Leadership often requires directness, clear opinions, and the confidence to challenge existing ideas. Yet when women demonstrate those qualities, they can sometimes be labelled as “too much,” while the same behaviour is often interpreted as decisiveness or strong leadership in men. Josmar Diaz has encountered this dynamic throughout her career in male-dominated industries.
“Yes, definitely. I’ve experienced this many times as a woman working in male-dominated environments, especially in fields like commercials and now in igaming. There is often an unspoken expectation that women should be agreeable, always smiling, and not challenge decisions too much. When you express a strong opinion or push for a different approach, it can sometimes be perceived as being ‘too much,’ while the same behaviour from men is often seen as leadership.”
For Josmar, the real issue lies in the double standard around assertiveness, particularly in creative and strategic roles where strong ideas and clear direction are essential. Women in these positions can find themselves balancing decisiveness with the expectation of being constantly likeable, something their male peers are rarely asked to manage.
“One of the main challenges is the double standard around assertiveness. In creative or strategic roles, strong ideas, clear direction, and confidence are essential, but when women demonstrate these qualities, they can be labelled as difficult or emotional instead of decisive or visionary. This can make women feel like they have to constantly balance being assertive with being “likeable.”
To move toward a more objective evaluation of leadership, the industry needs to focus more on outcomes, collaboration, and the quality of ideas rather than personality stereotypes. Encouraging diverse leadership styles and creating spaces where different perspectives are respected would help a lot. Leadership shouldn’t be measured by how closely someone fits a traditional mould, but by how effectively they guide teams, communicate ideas, and deliver results.”

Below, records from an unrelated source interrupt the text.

Calculated properties

TaNb$_3$As$_2$Bi$_2$ (Cm, monoclinic) / PBEsol / volume: 19.7 Å³/atom
w-BN (P63mc) / PBE / bulk modulus: 372 GPa; vs observed: bulk modulus = 400 GPa (wurtzite, 300 K)
Ba2HgTeO6 (Fm-3m) / PBEsol (remark: doubtful) / Poisson's ratio (Hill average): 0.372 / transverse speed of sound in a polycrystal: 2.084 km/s
BaMnWSnO$_6$ (F$\bar{4}$3m, cubic) / SevenNet-l3i5 (machine-learned potential) / volume: 14.1 Å³/atom
Ga$_2$CS (P3m1, trigonal), +1.2% biaxial strain in the (10-10) plane / LDA / volume: 15.7 Å³/atom
W$_2$MoSe$_9$ (Cmmm, orthorhombic) / LDA / density of states within about 0.4 eV of the Fermi level: 0.812 states/eV per atom
Pd$_3$Ni$_5$ (P2/m, monoclinic), +0.75% shear strain between [100] and [010] / MACE-MPA-0 (machine-learned potential) / energy relative to the unstrained cell: 0.208 meV/atom / shear stress: 0.701 GPa
Pb2Se2VO8Cl (P21) / PBEsol / volume: 15.5 Å³/atom; vs observed: volume = 15.75 Å³/atom (293 K, diffraction)
Cr$_2$SeTe (P4mm, tetragonal), on the lattice of Mn2SeTe / LDA / calculated band gap: 0.00 eV
TiTaNbN$_3$ (Imm2, orthorhombic) / PBE / volume: 10.4 Å³/atom
sulphur (P3$_2$21, trigonal) / PBE (remark: without LO-TO splitting) / top optical phonon: 487 cm-1; vs observed: S (orthorhombic (rhombic), Fddd): highest zone-centre phonon = 477 cm⁻¹ (100 K, Raman-active Ag internal mode, Raman scattering)
WSnSe$_4$ (P3m1, trigonal) / r²SCAN+rVV10 / energy of formation: -0.29 eV/atom
antifluorite potassium hexabromoplatinate, +3% biaxial strain in the (001) plane, other dimensions held / LDA / mean distance to the nearest neighbour: 2.711 Å / shortest distance from Br to its first shell of neighbours: 2.460 Å / longest distance from Br to its first shell of neighbours: 2.462 Å
NiSe (F-43m), on the lattice of CuSe / LDA / bulk modulus: 67 GPa
Fe$_3$PdNi$_2$ (C2/m, monoclinic), -2% biaxial strain in the (001) plane / PBEsol / lattice constant a: 10.50 Å / lattice constant b: 2.535 Å / lattice constant c: 5.306 Å / density: 9.489 g/cm³ / mean distance to the nearest neighbour: 2.435 Å / shortest distance from Pd to its first shell of neighbours: 2.535 Å
Cd$_2$ZnSSe$_2$ (Cm, monoclinic), +1% biaxial strain in the (100) plane / SevenNet-0 (machine-learned potential) / energy relative to the unstrained cell: 1.032 meV/atom / mean in-plane stress, positive in tension: 0.627 GPa
B20 cobalt monosilicide (P2$_1$3, cubic), -4.5% uniaxial strain along [110] / PBEsol / energy relative to the unstrained cell: 24.33 meV/atom
NbWSe4 (P-6m2) / LDA / density of states within about 0.2 eV of the Fermi level: 0.469 states/eV per atom
CsTlSnF$_6$ (P3m1, trigonal) / PBE / volume: 21.6 Å³/atom
AgAsS$_2$ (R$\bar{3}$, rhombohedral), +1% biaxial strain in the (0001) plane / PBEsol / strain normal to the (0001) plane: -1.772 %
HfWCN (P3m1, trigonal) / PBE / density of states within about 0.2 eV of the Fermi level: 0.385 states/eV per atom / mean Fermi velocity: 3.521 10⁵ m/s / Drude plasma energy (mean over directions): 3.590 eV / Drude plasma energy (in the basal plane): 4.293 eV / Drude plasma energy (along c): 1.343 eV / resistivity times mean free path, ρλ (mean over directions): 15.64 10⁻¹⁶ Ω m²
Cd$_4$Sn$_2$SiGeO$_{12}$ (R3, rhombohedral), on the lattice of Zn4Sn2SiGeO12 / PBE / calculated band gap: 1.59 eV
PtNiAl$_2$ (Pmn2$_1$, orthorhombic) / rSCAN / density of states within about 0.2 eV of the Fermi level: 0.328 states/eV per atom
gallium(II) selenide, two-dimensional crystal / PET-OMat-S+D3(BJ) (machine-learned potential) / mean in-plane Young's modulus of the sheet: 67.26 N/m
cubic potassium cadmium fluoride / optB88-vdW / volume: 17.3 Å³/atom; vs observed: KCdF3 (Pnma): volume = 16.13 Å³/atom (diffraction)
Ti2VMoS8 (P3m1) / PBE+D3(BJ) / calculated band gap: 0.00 eV
GdAgPb (P6$_3$/mmc, hexagonal) / PBE / net moment: 2.44 μB/atom
Sr3Fe2O5Br2 (I4/mmm), +2.25% uniaxial strain along [001] / PBE+D3(BJ) / mean transverse strain: -0.246 %
Al$_2$Ni$_3$P (R$\bar{3}$m, rhombohedral) / PET-OMat-S (machine-learned potential) / elastic constant C44: 43.60 GPa
ScGaSb$_2$ (R$\bar{3}$m, rhombohedral) / PET-MAD-S 1.6 (machine-learned potential) / volume: 24.9 Å³/atom
Fe$_2$AuNi (P2/m, monoclinic) / PBE / net moment: 1.53 μB/atom
TiNbGeSi$_3$ (C2, monoclinic), +1% uniaxial strain along [100] / PBE (remark: doubtful: it includes the strain energy of another functional's geometry) / energy relative to the unstrained cell: -1.672 meV/atom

At the same time, she has also encountered another common assumption: that women are less familiar with the gaming or technical side of the industry. In reality, she sees more and more women shaping strategy, products, and decisions across the sector.
“Sometimes there’s an expectation that women will focus more on communication or support roles rather than strategy, product, or decision-making. In reality, many women bring strong strategic thinking, creativity, and leadership to the table, and the industry benefits when those contributions are recognised and valued.”
Thread between stories
Across these stories, a pattern quickly becomes clear: stereotypes may try to define the starting point, but they rarely define the outcome. In fact, for many of the women who shared their experiences, these labels become something else entirely motivation.
“Weak” turns into resilience. “Family priorities” becomes a personal choice, not a prediction. “Support roles” expand into leadership, strategy, innovation, or whatever role someone decides to pursue.
Each story reminds us that stereotypes only work if they remain unquestioned. And the moment real experiences enter the conversation, those assumptions start to fall apart. What replaces them is something far more interesting: individual paths shaped by ambition, curiosity, persistence, and sometimes a bit of stubborn determination.
The bigger lesson? Skill, determination, and consistency will always outshine assumptions. And a little humour along the way definitely helps.
If these voices resonated with you, there’s more to explore. Uplatform has collected additional stories, reflections, and perspectives from women across our industry. Anyone can share their experiences and stories on Uplatform’s webpage and read others’ perspectives to discover even more voices shaping the conversation. The more openly we talk about it, the harder it becomes for anyone to ignore.
Conclusion
This International Women’s Month, let’s celebrate women who refuse to fit into outdated boxes. Let’s acknowledge their accomplishments, honour their choices, and challenge the labels that linger in workplaces worldwide.